Being bent on harvesting on fear, the incumbent government has not headed constitutionally backed calls for a comprehensive national peace and healing process that helps in assuaging the prevailing state of fear and intimidation among a significant part of the voting population. This, compounded by reports of military deployment around the country’s outlying villages militates against the holding of free and fair elections. As if this is not enough a blemish on the country’s electoral environment, the election’s administrative and logistical infrastructure continues to be heavily flawed. While the establishment and those intimately connected to it have spiritedly denied the military capture of the Zimbabwe Electoral Commission (ZEC), what is apparent is that processes relating to its electoral management are far less than open and transparent. Secrecy surrounding needly open processes such as the compilation of the voters’ roll, the custodianship of voter registration data and the printing of ballot papers is, with all due respect, suspect.

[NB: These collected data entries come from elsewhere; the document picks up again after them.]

Calculated properties

Calculations on Pt7ZnSi2 (100) [I4/mmm, tetragonal] (7.9 Å thick film) with r2SCAN yield an E_surf of 1.87 J m-2.

With HSE12s, we obtain for LiO2Cl [P42/ncm, tetragonal] a computed VBM–CBM gap of 4.81 eV.

With r²SCAN+rVV10, we obtain for tantalum-site tungsten (W_Ta) in 1:2 ordered perovskite barium calcium tantalate (sublattice concentration 1/6) a cell spin magnetic moment of 1 μ_B and a maximum atom-resolved spin moment of 0.413 μ_B.

Calculations on a neutral Ge vacancy (site 6 of 13) in Sn3Ge13 [Cm] (48-atom cell, Ge-rich) with PBEsol yield an E_f of 1.73 eV.

With PBEsol, we obtain for GaAlNP (110) [Pmc21, orthorhombic] (9.1 Å thick film) an electron affinity (EA) of 3.92 eV.

With r2SCAN, we obtain for Na2LiRhH6 (110) [Fm-3m, cubic] (10.2 Å thick film) an ionization energy of 5.68 eV.

Calculations on aluminum-site tin (Sn_Al) in Sc2ZnAl2 [P4/mbm, tetragonal] (sublattice concentration 1/16) with HSE06 yield an electronic density of states near the Fermi level (within about 0.4 eV) of 0.362 states/eV per atom.

Calculations on Ti2PdPt [C2/m] with r2SCAN yield a formation energy per atom of -0.80 eV/atom.

Calculations on Ni2AgAl3 (110) [P4/mmm, tetragonal] (8.1 Å thick film) with LDA yield an electronic density of states near the Fermi level (within about 0.2 eV) of 0.460 states/eV per atom.

With r2SCAN, we obtain for Sc4Ru8Ga2AlIn [I4/mmm, tetragonal] a computed VBM–CBM gap of 0.00 eV.

With HISS+SOC, we obtain for the (10-11) surface of RbBS2 [R-3c] (11.2 Å film) (remark: doubtful: it includes the strain energy of another functional's geometry) an E_surf of 0.15 J m-2.

With MACE-MPA-0 (machine-learned potential), we obtain for MgB2S4 [I4/m, tetragonal] a formation energy per atom of -0.63 eV/atom.

Calculations on magnesium-site lutetium (Lu_Mg) in NaCl-type magnesium selenide (sublattice concentration 1/27) with r2SCAN yield an a of 5.494 Å, a doped-site bond distance d_avg, averaged over the 6 nearest neighbours of 2.777 Å and a ΔV/V (per-atom volumes) of 1.142 %.

With r2SCAN, we obtain for a neutral missing titanium atom (v_Ti) (6-fold site) in Ti3GeN2 [P63/mmc, hexagonal] (48-atom host supercell) an electronic density of states near the Fermi level (within about 0.4 eV) of 0.455 states/eV per atom.

Calculations on La5Ni2Al [Fmmm, orthorhombic] with PBEsol yield an electronic density of states near the Fermi level (within about 0.4 eV) of 1.148 states/eV per atom.

Calculations on URuSn [P-62m] with PBEsol yield a magnetization M of 0.44 Bohr magnetons per atom.

With HSE06, we obtain for the (001) surface of Ti2Rh [I4/mmm] (19.4 Å film) a vacuum work function of 4.41 eV.

Calculations on Zr5Zn (110) [P4/mmm, tetragonal] (6.7 Å thick film) with r2SCAN yield a vacuum work function of 3.91 eV.

With optB88-vdW, we obtain for neutral oxygen in an interstitial position (O_i) in TaCr3Al2C2 [P3m1, trigonal] (supercell size: 32 atoms, reference: pure elements) (remark: doubtful: it includes the strain energy of another functional's geometry) an E_f of -2.59 eV.

With r²SCAN+rVV10, we obtain for Na2SrCoO4 (100) [I-4, tetragonal] (8.5 Å thick film) an ionization energy of 5.19 eV.

With PBEsol, we obtain for Sc2Mo2B3 [P-1, triclinic] a computed VBM–CBM gap of 0.00 eV.

With SG4, we obtain for a neutral missing barium atom (v_Ba) (14-fold site) in Ba6PdN [C2/m, monoclinic] (supercell size: 32 atoms, reference: pure elements) (remark: doubtful: it includes the strain energy of another functional's geometry) an E_f of 1.13 eV.

With r²SCAN+D3(BJ)-ATM, we obtain for KCd2F5 (100) [Immm, orthorhombic] (8.7 Å thick film) an electron affinity (EA) of 3.26 eV.

Calculations on Ta8Ru (110) [I4/mmm, tetragonal] (20.7 Å thick film) with HSE06 (remark: doubtful: it includes the strain energy of another functional's geometry) yield an E_surf of 2.80 J m-2.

As if to let the cat out of the bag, the election date was proclaimed before the voters’ roll was made available, even to contesting political parties. The nomination courts are set to sit in a few days’ time, yet the roll is still not to be seen. These are among some of the flaws that the recently passed Electoral Amendment Act must have addressed. However, in typical window-dressing fashion, the law was hushed through Parliament with opposition parliamentarians screaming. Some may have entertained the idea that mugabeism is a bygone era. They could have been wrong. The monster is up for perfection. Election authoritarianism could be here for more time to come. Yesterday’s march is the first bold step to confront a competitive authoritarian electoral regime that ZANU PF is determined to preserve. Bolder, consistent steps must follow.
If the MDC is to be an opposition with effect, it has no option but to confront the monster head on. Anything away from this may as well result in a scenario in which the MDC degenerates into a cold formalism in bent on mediating authoritarianism.